The results box contains all information about the cheapest flights, coming from the live web api at http://www.ryanair.com/en/api/2/flights/ The relevant offers are highlighted. If the user clicks a result, it will expand to show more informations (currently just the date/time details of outbound and inbound and the durations). In my mockup there should have been a map displaying the connection between the airports. In the demo a map "image" is showed instead, because of time restrictions.
The template is responsive and quite usable on mobile. Of course enhancement are definately possible, for example collapsing the filter panel on mobile, after the search is triggered again.
The app have been successfully tested on Chrome/Firefox/Opera (latest versions) and IE 9+. IE 8 support is challenging but not impossible to achieve, thanks to the many shims and polyfill available. The template loads the polyfills in the index.html file, with the help of Modernizr for checking. Currently only one polyfill is given, but the reasoning is the same for the missing ones.
Unfortunately, I could not provide automated tests, because of the lack of time. As I have used Grunt as building system, it is easy to introduce some unit-tests using Karma (with the grunt contrib), to automate the process at build time.
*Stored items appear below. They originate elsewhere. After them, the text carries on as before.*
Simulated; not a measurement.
{"formula": "AlP3O9", "space_group": "P2_1/c", "property": "infrared spectrum", "method": {"name": "r²SCAN, from the harmonic vibrations at Γ and the Born charges", "program": "dft", "known_error": "In our tests of r²SCAN on 200 measured infrared and Raman lines of 41 crystals, half of the frequencies were within 1.6% and nine in ten within 7%, soft ones worst, but no intensity was compared with a measurement."}, "notes": ["By symmetry, the optical modes are 39Ag + 39Bg, seen in Raman spectra alone; and 38Au + 37Bu, seen in infrared spectra alone.", "Only a few kinds of bond are examined in naming a mode's motion, so it may also stretch others.", "The lines are at their harmonic, transverse frequencies. Stability away from Γ wasn't calculated. Intensities are areas, averaged over directions and for a mole of the formula as it's written. A relative one has the largest as 100, and is null where symmetry forbids the line. Brackets give the direction of the field that is absorbed. Only the main shares of the kinetic energy are given.", "The remaining notes are on the crystal's structure and ground state.", "The gap in r²SCAN is typically 20 to 30% too narrow, by our tests."], "structure": {"cell": {"a": 6.108, "b": 15.115, "c": 8.218, "beta": 105.13}, "sites": [["Al", "4e", 0.1149, 0.1381, 0.3768], ["P", "4e", 0.1451, 0.0443, 0.718], ["P", "4e", 0.2013, 0.1627, 0.017], ["P", "4e", 0.4154, 0.6128, 0.2096], ["O", "4e", 0.0548, 0.0151, 0.3395], ["O", "4e", 0.0655, 0.1542, 0.142], ["O", "4e", 0.1497, 0.0764, 0.9024], ["O", "4e", 0.1652, 0.1216, 0.6111], ["O", "4e", 0.1746, 0.2416, 0.9076], ["O", "4e", 0.1945, 0.6581, 0.1447], ["O", "4e", 0.3743, 0.5121, 0.2536], ["O", "4e", 0.4226, 0.1148, 0.3972], ["O", "4e", 0.4656, 0.1523, 0.1084]], "relaxed_in": "r²SCAN", "starting_structure": "a measured one from the Crystallography Open Database"}, "values": {"infrared_active_lines": 75, "strongest_line_cm-1": 966, "its_intensity_km_per_mol": 1490, "total_intensity_km_per_mol": 9956, "highest_polar_longitudinal_frequency_cm-1": 1366, "lines": [{"frequency_cm-1": 66, "symmetry": "Au (∥ b)", "relative_intensity": 0, "raman_active": false, "kinetic_energy": "O 65%, P 26%", "motion": "shifts P₆O₁₈ groups"}, {"frequency_cm-1": 79, "symmetry": "Au (∥ b)", "relative_intensity": 0, "raman_active": false, "kinetic_energy": "O 62%, P 30%", "motion": "shifts P₆O₁₈ groups"}, {"frequency_cm-1": 82, "symmetry": "Bg", "relative_intensity": null, "raman_active": true, "kinetic_energy": "O 73%, P 26%", "motion": "bends P₆O₁₈ groups"}, {"frequency_cm-1": 90, "symmetry": "Ag", "relative_intensity": null, "raman_active": true, "kinetic_energy": "O 74%, P 23%", "motion": "bends P₆O₁₈ groups"}, {"frequency_cm-1": 100, "symmetry": "Bg", "relative_intensity": null, "raman_active": true, "kinetic_energy": "O 69%, P 26%"}, {"frequency_cm-1": 101, "symmetry": "Ag", "relative_intensity": null, "raman_active": true, "kinetic_energy": "O 68%, P 24%"}, 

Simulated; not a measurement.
{"series": "Core levels of the products of the adsorption of oxidants on 4H-SiC(0001), with one H on each top Si atom", "what_changes": "the oxidant", "about": "These values are gathered from the members' own records, and the series may have further members that aren't given here. A pair of members is compared in the methods that have both. The methods disagree on it if two put it in opposite orders, each by more than any stated margin, and it's otherwise too close to tell if one is within that margin. Signs are counted likewise. A percentage is null where the mean size is within the margin. Agreement between methods doesn't show that they're right.", "quantities": [{"quantity": "O 1s binding energy from the clean face's vacuum level, in eV", "methods_and_checks": ["Plane-wave PAW DFT in VASP 6.6.1, as the difference of total energies with and without a core hole, corrected on a surface for the hole's periodic images. Each functional takes the same structure, which r²SCAN+rVV10 in our DFT code relaxed, mostly from a learned potential's proposal. Each element's binding energies are tied to one measured line, so the functionals' agreement on their size shows little, and it's their changes between members that test them. A member with unlike atoms of an element gives the sort that its note names. Outside metals each face has its own zero, its vacuum level, so a change of binding energy between faces includes that of their potentials, and spectra wouldn't show it as it stands. Members can differ in their site and coverage, and their own records have the known errors."], "members": [{"member": "H2O2", "note": "1s of O in OH, bonded to H, and to Si of the surface", "r²SCAN": 536.6, "HSE06": 536.51, "PBEsol": 536.56}, {"member": "O2", "note": "1s of O in OH, bonded to H, and to Si of the surface; the mean of 1 at 537.01 and 1 at 537.65 in r²SCAN", "r²SCAN": 537.33, "HSE06": 537.23, "PBEsol": 537.28}, {"member": "O3", "note": "1s of O in HO2, bonded to O, and to Si of the surface; its own record has a doubt", "r²SCAN": 538.17, "HSE06": 538.25, "PBEsol": 538.2}, {"member": "N2O", "note": "1s of O in OH, bonded to H, and to Si of the surface", "r²SCAN": 537.18, "HSE06": 537.1, "PBEsol": 537.12}], "agreement": {"margin": 0.1, "all methods": {"on_each_member's_sign": {"agree": 4, "disagree": 0}, "on_each_pair's_order": {"agree": 6, "disagree": 0}}, "HSE06 against r²SCAN": {"on_each_member's_sign": {"agree": 4, "disagree": 0}, "on_each_pair's_order": {"agree": 6, "disagree": 0}, "mean_difference": -0.0475, "mean_absolute_difference_as_percent_of_the_mean_size": 0.0, "mean_absolute_difference_in_changes_between_members_as_percent_of_their_mean_size": 11.3}, "PBEsol against r²SCAN": {"on_each_member's_sign": {"agree": 4, "disagree": 0}, "on_each_pair's_order": {"agree": 6, "disagree": 0}, "mean_difference": -0.03, "mean_absolute_difference_as_percent_of_the_mean_size": 0.0, "mean_absolute_difference_in_changes_between_members_as_percent_of_their_mean_size": 5.8}}}, {"quantity": "shift of the named atom's line from the free molecule's, in eV", "methods_and_checks": ["Plane-wave PAW DFT in VASP 6.6.1, as the difference of total energies with and without a core hole, corrected on a surface for the hole's periodic images. Each functional takes the same structure, which r²SCAN+rVV10 in our DFT code relaxed, mostly from a learned potential's proposal. Each element's binding energies are tied to one measured line, so the functionals' agreement on their size shows little, and it's their changes between members that test them. A member with unlike atoms of an element gives the sort that its note names. Outside metals each face has its own zero, its vacuum level, so a change of binding energy between faces includes that of their potentials, and spectra wouldn't show it as it stands. Members can differ in their site and coverage, and their own records have the known errors."], "members": [{"member": "H2O2", "note": "1s of O in OH, bonded to H, and to Si of the surface; counted from free H2O2's O bonded to H and O", "r²SCAN": -4.28, "HSE06": -4.38, "PBEsol": -4.41}, {"member": "O3", "note": "1s of O in HO2, bonded to O, and to Si of the surface; counted from free O3's O bonded to 2 O; its own record has a doubt", "r²SCAN": -9.13, "HSE06": -9.27, "PBEsol": -9.05}, {"member": "N2O", "note": "1s of O in OH, bonded to H, and to Si of the surface; counted from free N2O's O bonded to N", "r²SCAN": -4.63, "HSE06": -4.59, "PBEsol": -4.7}], "agreement": {"margin": 0.1, "all methods": {"on_each_member's_sign": {"agree": 3, "disagree": 0}, "on_each_pair's_order": {"agree": 3, "disagree": 0}}, "HSE06 against r²SCAN": {"on_each_member's_sign": {"agree": 3, "disagree": 0}, "on_each_pair's_order": {"agree": 3, "disagree": 0}, "mean_difference": -0.0667, "mean_absolute_difference_as_percent_of_the_mean_size": 1.6, "mean_absolute_difference_in_changes_between_members_as_percent_of_their_mean_size": 3.7}, "PBEsol against r²SCAN": {"on_each_member's_sign": {"agree": 3, "disagree": 0}, "on_each_pair's_order": {"agree": 3, "disagree": 0}, "mean_difference": -0.04, "mean_absolute_difference_as_percent_of_the_mean_size": 1.6, "mean_absolute_difference_in_changes_between_members_as_percent_of_their_mean_size": 4.3}}}, {"quantity": "shift from the substrate's own line, of a surface atom that the species has changed, in eV", "methods_and_checks": ["Plane-wave PAW DFT in VASP 6.6.1, as the difference of total energies with and without a core hole, corrected on a surface for the hole's periodic images. Each functional takes the same structure, which r²SCAN+rVV10 in our DFT code relaxed, mostly from a learned potential's proposal. Each element's binding energies are tied to one measured line, so the functionals' agreement on their size shows little, and it's their changes between members that test them. A member with unlike atoms of an element gives the sort that its note names. Outside metals each face has its own zero, its vacuum level, so a change of binding energy between faces includes that of their potentials, and spectra wouldn't show it as it stands. Members can differ in their site and coverage, and their own records have the known errors."], "members": [{"member": "H2O2", "note": "2p3/2 of surface Si bonded to 3 C, and to O of the species", "r²SCAN": 0.28, "HSE06": 0.27, "PBEsol": 0.23}, {"member": "O2", "note": "2p3/2 of surface Si bonded to 3 C, and to O of the species", "r²SCAN": 0.31, "HSE06": 0.3, "PBEsol": 0.27}, {"member": "O3", "note": "2p3/2 of surface Si bonded to 3 C, and to O of the species", "r²SCAN": 0.29, "HSE06": 0.28, "PBEsol": 0.25}, {"member": "N2O", "note": "2p3/2 of surface Si bonded to 3 C, and to O of the species", "r²SCAN": 0.37, "HSE06": 0.36, "PBEsol": 0.32}], "agreement": {"margin": 0.1, "all methods": {"on_each_member's_sign": {"agree": 4, "disagree": 0}, "on_each_pair's_order": {"agree": 0, "disagree": 0, "too_close_to_tell": 6}}, "HSE06 against r²SCAN": {"on_each_member's_sign": {"agree": 4, "disagree": 0}, "on_each_pair's_order": {"agree": 0, "disagree": 0, "too_close_to_tell": 6}, "mean_difference": -0.01, "mean_absolute_difference_as_percent_of_the_mean_size": 3.2, "mean_absolute_difference_in_changes_between_members_as_percent_of_their_mean_size": null}, "PBEsol against r²SCAN": {"on_each_member's_sign": {"agree": 4, "disagree": 0}, "on_each_pair's_order": {"agree": 0, "disagree": 0, "too_close_to_tell": 6}, "mean_difference": -0.045, "mean_absolute_difference_as_percent_of_the_mean_size": 14.4, "mean_absolute_difference_in_changes_between_members_as_percent_of_their_mean_size": null}}}]}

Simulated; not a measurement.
{"formula": "K2BiGaI6", "space_group": "R3", "property": "electric field gradients and quadrupole couplings", "method": {"name": "r²SCAN+rVV10", "program": "dft", "known_error": "In our tests on 74 crystals, 83 quadrupole couplings of various elements lay typically 10% from the measured ones, and within 25% four times in five, though small ones can be far off."}, "notes": ["The gradients are for atoms at rest. Vzz is the tensor's principal value of largest size. A coupling is the size of eQVzz/h, for the isotope's tabulated quadrupole moment Q (Stone, IAEA, INDC(NDS)-0833, 2021, and for Bi arXiv:2503.19488). A site's number counts its element's sites in the structure's order. The gradients are calculated with harder PAW data than usual, which can change the gradients at elements other than Bi by about a tenth.", "Spin–orbit coupling is left out, which can move the gradients at and beside Bi and I. In our tests it moved some heavy elements' by next to nothing, and Bi's in Bi₂Se₃ by over half.", "The remaining notes are on the crystal's structure and ground state.", "The ground state's two gaps alone don't show whether spin–orbit coupling has inverted the bands.", "Without spin–orbit coupling, the gap in r²SCAN+rVV10 of a compound of Pb, Bi or Po can be far wider than the real one, as it is in PbTe and Bi₂Te₃.", "With spin–orbit coupling a gap in r²SCAN+rVV10 is usually too narrow, unless the bands are inverted, so it needn't be nearer the real one than the gap without."], "structure": {"cell": {"a": 8.43, "c": 21.104}, "sites": [["K", "3a", 0, 0, 0], ["K", "3a", 0, 0, 0.4925], ["Bi", "3a", 0, 0, 0.7057], ["Ga", "3a", 0, 0, 0.2098], ["I", "9b", 0.002, 0.4039, 0.4532], ["I", "9b", 0.0701, 0.724, 0.2853]], "relaxed_in": "r²SCAN+rVV10", "starting_structure": "a calculated one from the Alexandria database"}, "values": {"sites": {"K1": {"Vzz_1e21_V_per_m2": 0.65, "asymmetry": 0.0, "isotope": "39K", "quadrupole_coupling_size_MHz": 0.945, "highest_NQR_line_MHz": 0.472}, "K2": {"Vzz_1e21_V_per_m2": 0.72, "asymmetry": 0.0, "isotope": "39K", "quadrupole_coupling_size_MHz": 1.05, "highest_NQR_line_MHz": 0.527}, "Bi": {"Vzz_1e21_V_per_m2": 0.79, "asymmetry": 0.0, "Vzz_axis": "along c", "isotope": "209Bi", "quadrupole_coupling_size_MHz": 8.02, "highest_NQR_line_MHz": 1.34}, "Ga": {"Vzz_1e21_V_per_m2": 0.39, "asymmetry": 0.0, "isotope": "69Ga", "quadrupole_coupling_size_MHz": 1.6, "highest_NQR_line_MHz": 0.799}, "I1": {"Vzz_1e21_V_per_m2": 41.3, "asymmetry": 0.12, "isotope": "127I", "quadrupole_coupling_size_MHz": 687, "highest_NQR_line_MHz": 206}, "I2": {"Vzz_1e21_V_per_m2": 40.1, "asymmetry": 0.11, "isotope": "127I", "quadrupole_coupling_size_MHz": 667, "highest_NQR_line_MHz": 200}}}, "ground_state": {"method": "r²SCAN+rVV10", "program": "dft", "energy_above_hull_meV_per_atom": 78, "magnetic_order": "none"}, "notes_on_the_results": {"notes": ["By Löwdin's projections, Bi's p orbital along the axis of Vzz holds 0.77 electrons, and the two across it 0.78 each on average. These counts move charge from anions to cations, so they compare only between sites with like neighbours, and to about 0.03 electron. In our tests an imbalance of under 0.2 electron followed the gradient poorly."]}, "run_times": {"this_property": ["r²SCAN+rVV10 single point with electric field gradients (10 atoms, 98 k-points, 800 eV cutoff): 4.6 min on 4 vCPUs (Intel Xeon).", "r²SCAN+rVV10 single point (10 atoms, 98 k-points): 38 s on 4 vCPUs (Intel Xeon).", "Together these used 21 vCPU-minutes."]}}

For the first call (the "live" airports list from the main ryanair.com domain) I've simply used the jsonp format. Instead for the live "cheap-flights" api, I used a .php proxy file which gets the url in querystring, make the call and returns back with results to the front-end (which is on the same domain, so no problems). Important notes: the proxy script is as simpliest as possible and potentially vulnerable (it does not check for a list of "authorized" domains).
The structure of the application is modular and it uses RequireJS for dependency management. We have a main AngularJS app, which is the "host" for different modules. Some of them are in the "src/app/common" folder and are common directives and services that every module could use. The "cheap-flights" module, which is the main application module by now, is making extensive use of the common modules. Each module has its own controllers, services, directives and even .less files (to be linked by the main.less). This makes them completely draggable from one project to the other, provided that the dependencies are set.
cheap-flights-demo/
|- grunt/
| |- <grunt tasks, the "build" is the one relevant for the purpose of the demo>
|- src/
| |- app/
| | |- <app logic>
| | |- ryanair.app.js <main application module>
| | |- bootstrap.js <the entry point of the app, it calls ng.bootstrap>
| | |- requirejs main config
| | |- /cheap-flights
| | |- <the main module for the demo. it uses "ryanair commons" module>
| | |- /common
| | |- <reusable codes>
| | | |- /ryanair.directives
| | |- |- <generic directives module, i.e. sliders, airport picker, loading and other are here>
| | | |- /ryanair.services
| | |- |- <generic services module, i.e. Airports and Countries factory>
| |- assets/
| | |- <static files>
| |- cross-browser/
| | |- <polyfills for cross-browser and retro compatibility>
| |- less/
| | |- <the main.less is the entry point, every other less file must be @imported here>
| | |- main.less
| | |- variables.less
| | |- bootstrap-customizations.less
| |- server/
| | |- <cors workaround>
| | |- proxy.php
|- vendor/
| |- angular-bootstrap/
| |- bootstrap/
| |- vendor files
|- .bowerrc
|- bower.json
|- build.config.js
|- Gruntfile.js
|- package.json
The style is similar to the main Ryanair web-site. The colors palette is the same, and it has been used to customize A base bootstrap template underlying.
it is included by the build project because of the bootstrap bower dependancy, but it is not used in the project. I just used bootstrap for the css parts.